Yasar works in USC’s Department of East Asian Languages and Cultures, specializing in modern Japanese literature, cinema, media history and translation studies. Yasar has also translated a variety of media, including over a hundred films. His interest in sound recording and transmission is visible throughout Electrified Voices and in his presentation, as he focused on radio, specifically sports broadcasting, and its effects on Japanese culture.
Sports broadcasting in Japan dates back to around 1927. At the time, the Japanese empire heavily enforced censorship upon radio stations, so there was no room for improvisation for broadcasters. Yet the goal of Tokyo Broadcast Station (NHK), then known as JOAK, was to “convey to listeners a sense of immediacy,” said Yasar. Soon, an emerging broadcaster would change the sports broadcasting scene in Japan dramatically, from reading from set scripts to on-the-fly narration.

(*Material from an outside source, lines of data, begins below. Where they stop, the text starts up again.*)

Crystal record: LaCuZn2Al (Imm2)

LaCuZn2Al was built from LaPdZn2Al (Imm2) by replacing Pd by Cu.

Our DFT code relaxed the cell in r2SCAN, with our DFT code's soft PAW datasets, plane waves to 500 eV, Gaussian smearing of 0.1 eV. A copy was also relaxed with PBEsol (our DFT code).

Computing times, on virtual CPUs of a shared AMD EPYC server
Method | k-points | One run
r2SCAN (our DFT code) | 10×10×10 | 85 s on 1 CPU
PBEsol (our DFT code) | 10×10×10 | 52 s on 1 CPU
r2SCAN+D3(BJ) (our DFT code) | 10×10×10 | 37 s on 1 CPU
OFR2 (VASP) | 10×10×10 | not given
HSE06 (our DFT code) | 8×8×8 | 66 s on 6 CPUs
HSE12s (our DFT code) | 8×8×8 | 58 s on 6 CPUs
One run is the wall time to compute the 5-atom cell from scratch, at fixed geometry with those k-points, plus any analysis of its bands, orbitals and charges, which differs between methods.

The plasma energy is the unscreened one, from the bands' slopes on the Fermi surface, which was sampled on a fine grid of its own, and not on the k-mesh. It is not the plasmon's energy, which is shifted by transitions between bands. Among metals that have been measured, Drude fits to optical data mostly come within 10% of such values for simple and noble metals. They are up to about 40% lower for transition metals and their compounds, and lower still for strongly correlated ones. The mean over directions is a root mean square. The product ρλ of resistivity and mean free path follows from the Fermi surface alone, which was sampled on a fine grid of its own, and not on the k-mesh. It assumes one mean free path λ for all electrons, and gives neither ρ nor λ by itself. The smaller it is, the less resistivity a thin film's or wire's surfaces add. As a guide to real films it is rough: among metals that have been measured, fits to resistivity against thickness match it for some, and are larger for most, at times tenfold. The mean over directions is a harmonic one.

Property | Method and value
Formation energy (eV/atom) | r2SCAN gives −0.371, PBEsol gives −0.328
Volume per atom (Å³) | r2SCAN gives 19.06, PBEsol gives 18.55
Drude plasma energy (mean over directions), in eV | r2SCAN gives 4.78, PBEsol gives 4.65
Resistivity times mean free path, ρλ (mean over directions), in 10⁻¹⁶ Ω m² | r2SCAN gives 12.3, PBEsol gives 11.8

It has no band gap in r2SCAN, and the states at the Fermi level are mainly La d and Al p. It has none in HSE06 or HSE12s either.

At 0 K, the machine-learned potential PET-OMat-S finds no imaginary vibration in a supercell of 40 atoms.

data_LaCuZn2Al
_symmetry_space_group_name_H-M 'Imm2'
_symmetry_Int_Tables_number 44
_cell_length_a 4.225
_cell_length_b 4.254
_cell_length_c 10.601
_cell_angle_alpha 90
_cell_angle_beta 90
_cell_angle_gamma 90
loop_
_atom_site_label
_atom_site_fract_x
_atom_site_fract_y
_atom_site_fract_z
Al1 0 0.5 0.2465
Zn1 0 0 0.3875
Zn2 0.5 0 0.2477
Cu1 0 0 0.6219
La1 0 0 0.0006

Matsuuchi Norizō, a former financial news announcer turned sports broadcaster, brought life to his announcements, conveying the kind of excitement a fan would have, but neglected to report the actual game. Upon realizing that listeners were more fascinated by Matsuuchi’s delivery than the games, JOAK supported the idea to offer a way for listeners to “experience” the game rather hear detailed analyses. Matsuuchi’s reporting style, particularly his use of five or seven syllable patterns, became widely popular, Yasar noted.

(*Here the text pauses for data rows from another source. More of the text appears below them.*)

Ca2OsGaO6 (Fm-3m)

Ca2OsGaO6 was derived from Sr2OsGaO6 (Fm-3m) by replacing Sr by Ca.

We optimised the atoms and lattice with plane-wave r2SCAN in our DFT code, keeping the symmetry. We then ran the hybrid HSEsol (our DFT code) on the result. For comparison we relaxed it with PBEsol (our DFT code) and the machine-learned potential MACE-MPA-0.

Computing times, on virtual CPUs of a shared Intel Xeon (Granite Rapids) server
Method | k-points | One run
r2SCAN (our DFT code) | 7×7×7 | 37 s on 1 CPU
r2SCAN (VASP) | 7×7×7 | not given
PBEsol (our DFT code) | 7×7×7 | 23 s on 1 CPU
r2SCAN+D3(BJ) (our DFT code) | 7×7×7 | 1.8 min on 1 CPU
HSEsol (our DFT code) | 4×4×4 | 72 s on 4 CPUs
MACE-MPA-0 | n/a | under 1 s on 1 CPU
One run is the wall time to compute the 10-atom cell from scratch, at fixed geometry with those k-points, plus any analysis of its bands, orbitals and charges, which differs between methods.

A machine-learned potential finds that this structure, once disturbed, distorts and gains at least 87 meV per atom. Spin-orbit coupling is left out of the properties listed below, though the crystal holds Os. The density of states is a broadened average over interpolated bands, and can be 20% or more from the value at the Fermi level itself. Bulk Ca2OsGaO6 was computed with parallel spins. At its relaxed geometry under PBEsol, the lower of two antiparallel starts ends about 145 meV per magnetic atom lower, so the moment, gap and stability given are not the ground state's. That test may not hold for r2SCAN, which finds much larger moments.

The public quickly began demanding recordings of Matsuuchi’s broadcasts, which were difficult to produce, so he instead created reenactments, going so far as to simulate sound effects. While this might seem contradictory to the immediacy of early Japanese sports broadcasting, Yasar said that “the consumers of these broadcasts and recordings were aware that they were not literally ‘live,’ yet their desire for the feeling of liveness was enough for them to play along with the fiction.”
Eventually, Matsuuchi was replaced as the new ‘it’ sports broadcaster by Kasai Sansei, whose style was “brisk and matter-of-fact, free of the literary and dramatic flourishes that distinguished Matsuuchi’s,” said Yasar. Kasai was more knowledgeable about baseball, the most popular sport at the time, and Kasai was able to satisfy both the sense of immediacy and the desire for accuracy.

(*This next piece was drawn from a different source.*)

Computed properties of IrNiGe2 (Pmn21)

The starting structure is that of NiSi (Pnma), with Si replaced by Ge and half of the Ni replaced by Ir in one ordered arrangement.

Structure relaxed by PBE in the program Quantum ESPRESSO. Relaxed separately: the machine-learned potential PET-OMat-S.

Years later, Japan’s presence in international athletics became prominent in the Summer Olympics, particularly in swimming. Yasar highlighted the 1936 Olympics in Berlin as a significant year for the Japanese, specifically in the 200-meter women’s breaststroke. According to Yasar, avid spectators considered Japan’s Maehata Hideko and Germany’s Martha Genenger as the top competitors, and while the race was excitingly close, Maehata placed first. This was a major victory for Japan and produced Kasai’s most memorable broadcasts. The phrase ‘Maehata, ganbare,’ meaning ‘keep going’ or ‘hang in there’, which Kasai enthusiastically chanted, “is possibly the most famous phrase in Japanese sports broadcasting history,” said Yasar. The sense of liveness, of immediacy that Kasai created for Japanese listeners garnered a strong sense of nationalism in Japan. As Yasar put it, “the nation seemed to listen as one.”
“Maehata Ganbare!: Nation, Narration and Immediacy in Early Japanese Sports Broadcasting” was sponsored by the Carolina Asia Center.